“Governments cannot reduce their debt or
deficits and central banks cannot taper. Equally, they cannot
perpetually borrow exponentially more. This one last bubble cannot
end (but it must).”
I often refer to debt serfdom, the servitude
debt enforces on borrowers. The mechanism of this servitude is
interest, and today I turn to two knowledgeable
correspondents for explanations of the consequences of interest.
Correspondent D.L.J. explains how
debt/interest is the underlying engine of rising income/wealth
disparity:
Here
is a table
of the growth rate of the GDP.
If we use $16T as the approximate GDP and a
growth rate of, say, 3.5%, the total of goods and services would
increase one year to the next by about $500B.
Meanwhile,
referencing the Grandfather
national debt chart with the USDebtClock data, the annual
interest bill is $3 trillion ($2.7 trillion year-to-date).
In other words, those receiving interest are
getting 5-6 times more than the increase in gross economic activity.
Using your oft-referenced Pareto Principle,
about 80% of the population are net payers of interest while the
other 20% are net receivers of interest.
Also, keep in mind that one does not have to
have an outstanding loan to be a net payer of interest. As I
attempted to earlier convey, whenever one buys a product that any
part of its production was involving the cost of interest, the final
product price included that interest cost. The purchase of that
product had the interest cost paid by the purchaser.
Again using the Pareto concept, of the 20%
who receive net interest, it can be further divided 80/20 to imply
that 4% receive most (64%?) of the interest. This very fact
can explain why/how the system (as it stands) produces a widening
between the haves and the so-called ‘have nots’.
Longtime correspondent Harun I. explains
that the serfdom imposed by debt and interest is not merely financial
servitude–it is political serfdom as well:
As both of us have stated, you can create
all of the money you want, however, production of real things cannot
be accomplished with a keystroke.
Then there is the issue of liberty. Each
Federal Reserve Note is a liability of the Fed and gives the bearer
the right but not the obligation to purchase — whatever the Fed
deems appropriate. How much one can purchase keeps changing base on a
theory-driven experiment that has never worked. Since the Fed is
nothing more than an agent of the Central State, the ability to
control what the wages of its workers will purchase, is a dangerous
power for any government.
If a Federal Reserve Note is a liability of
the central bank, then what is the asset? The only possible answer is
the nations productivity. So, in essence, an agent of the government,
the central bank, most of which are privately owned (ownership is
cloaked in secrecy) owns the entire productive output of free and
democratic nation-states.
People who speak of liberty and democracy in
such a system only delude themselves.
Then there is the solution, default. That
only resolves the books, the liability of human needs remain.

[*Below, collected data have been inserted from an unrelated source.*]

Calculated properties

r2SCAN+rVV10 gives cubic AlZnLi₂ (F-43m) a minimum plasma frequency over polarization directions of 7.25 eV, a solar absorption efficiency of a flat surface of 29 %, a quasi-static Q_LSPR (−ε1/ε2) at 555 nm of 0.00, a reflectance at 555 nm of 14 %, a visible light transmittance of a film 10 nm thick of 74 % and a difference in reflectivity between polarization directions at a wavelength of 555 nm of 0 points.
r2SCAN meta-GGA predicts that trigonal Ta₂Si₂CN₄ (P-3m1) (wavelength: 633, thickness: 10) has a minimum plasma frequency over polarization directions of 0.28 eV, a width of the transparency window above the lowest plasmon of 0.00 eV, a reflectance at 633 nm of 30 %, a quasi-static Q_LSPR (−ε1/ε2) at 633 nm of 0.00, a lightness index L* of 56 and a redness (a*) of 4.
r2SCAN meta-GGA predicts that Na23Ba6B30 (P4/mmm) (wavelength: 800, thickness: 10) has a minimum plasma frequency over polarization directions of 0.18 eV, a second-highest principal plasma energy divided by the highest of 1, a width of the transparency window above the lowest plasmon of 0.00 eV, a reflectance at 800 nm of 89 %, a quasi-static Q_LSPR (−ε1/ε2) at 800 nm of 5.97 and a lightness index L* of 67.
DFT (PBEsol) predicts that tetragonal Hf₄CN₃ (I4/mmm) (wavelength: 800, thickness: 10) has a minimum plasma frequency over polarization directions of 5.45 eV, a second-highest principal plasma energy divided by the highest of 1, a width of the transparency window above the lowest plasmon of 0.00 eV, a reflectance at 800 nm of 93 %, a quasi-static Q_LSPR (−ε1/ε2) at 800 nm of 5.28 and a lightness index L* of 89.
DFT (PBEsol) predicts that cubic RhRuMg₂ (Fm-3m) (wavelength: 633, thickness: 10) has a minimum plasma frequency over polarization directions of 6.65 eV, a second-highest principal plasma energy divided by the highest of 1, a reflectance at 633 nm of 69 %, a quasi-static Q_LSPR (−ε1/ε2) at 633 nm of 1.37, a lightness index L* of 77 and a redness (a*) of 13.
DFT (PBEsol) predicts that cubic Cd₂K (Fd-3m) (wavelength: 800, thickness: 10) has a minimum plasma frequency over polarization directions of 4.55 eV, a second-highest principal plasma energy divided by the highest of 1, a reflectance at 800 nm of 72 %, a quasi-static Q_LSPR (−ε1/ε2) at 800 nm of 1.00, a lightness index L* of 90 and a redness (a*) of -1.
r2SCAN meta-GGA gives BaAuGe (P63/mmc) a minimum plasma frequency over polarization directions of 1.55 eV, a solar absorption efficiency of a flat surface of 49 %, a quasi-static Q_LSPR (−ε1/ε2) at 633 nm of 0.20, a reflectance at 633 nm of 53 %, a visible light transmittance of a film 10 nm thick of 40 % and a difference in reflectivity between polarization directions at a wavelength of 633 nm of 29 points.
DFT (PBEsol) predicts that trigonal Zn₁₇Pb₃S₁₇ (P3m1) (wavelength: 555, thickness: 200) has a minimum plasma frequency over polarization directions of 0.00 eV, a second-highest principal plasma energy divided by the highest of 1, a reflectance at 555 nm of 25 %, a quasi-static Q_LSPR (−ε1/ε2) at 555 nm of 0.00, a lightness index L* of 56 and a redness (a*) of -1.
r2SCAN meta-GGA predicts that MgCuAl (Pnma) (wavelength: 633, thickness: 10) has a minimum plasma frequency over polarization directions of 5.53 eV, a reflectance at 633 nm of 68 %, a quasi-static Q_LSPR (−ε1/ε2) at 633 nm of 0.52, a lightness index L* of 87, a redness (a*) of -2 and a CIELAB b* of 0.00.
r2SCAN+rVV10 predicts that tetragonal RhMgH₂ (P4/mmm) (wavelength: 633, thickness: 10) has a minimum plasma frequency over polarization directions of 3.54 eV, a reflectance at 633 nm of 55 %, a quasi-static Q_LSPR (−ε1/ε2) at 633 nm of 0.17, a lightness index L* of 69, a redness (a*) of 13 and a CIELAB b* of 1.
DFT (PBEsol) gives orthorhombic W₂ZrB₄ (Immm) (wavelength: 633, thickness: 10) a minimum plasma frequency over polarization directions of 5.39 eV, a second-highest principal plasma energy divided by the highest of 0.98, a reflectance at 633 nm of 56 %, a quasi-static Q_LSPR (−ε1/ε2) at 633 nm of 0.00, a lightness index L* of 80 and a redness (a*) of -2.
r2SCAN+rVV10 predicts that monoclinic ordered Ga₀.₇₅Al₀.₂₅ (Cm) (wavelength: 633, thickness: 10) has a minimum plasma frequency over polarization directions of 2.18 eV, a reflectance at 633 nm of 64 %, a quasi-static Q_LSPR (−ε1/ε2) at 633 nm of 0.00, a lightness index L* of 87, a redness (a*) of -3 and a CIELAB b* of -6.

Bankruptcy does not resolve the residue of social misery and
suffering left behind for the masses who became dependent on lofty
promises (debt). These promises (debts) were based on theories that
have reappeared throughout human history under different guises but
have never worked.
More debt will not resolve debt. The
individual’s liberty is nonexistent if he does not own his labor. A
people should consider carefully the viability (arithmetical
consequences) of borrowing, at interest, to consume their own
production. The asset of our labor cannot simultaneously be a
liability we owe to ourselves at interest.
Thank you, D.L.J. and Harun. What
is the alternative to the present system of debt serfdom and rising
inequality? Eliminate the Federal Reserve system and revert to the
national currency (the dollar) being issued by the U.S. Treasury in
sufficient quantity to facilitate the production and distribution of
goods and services.
Is this possible? Not in our Financialized,
Neofeudal-Neocolonial Rentier Economy; but as Harun noted in another
email, Governments cannot reduce their debt or deficits and
central banks cannot taper. Equally, they cannot perpetually borrow
exponentially more. This one last bubble cannot end (but it must).
What we are discussing is what will replace the
current system after it self-destructs.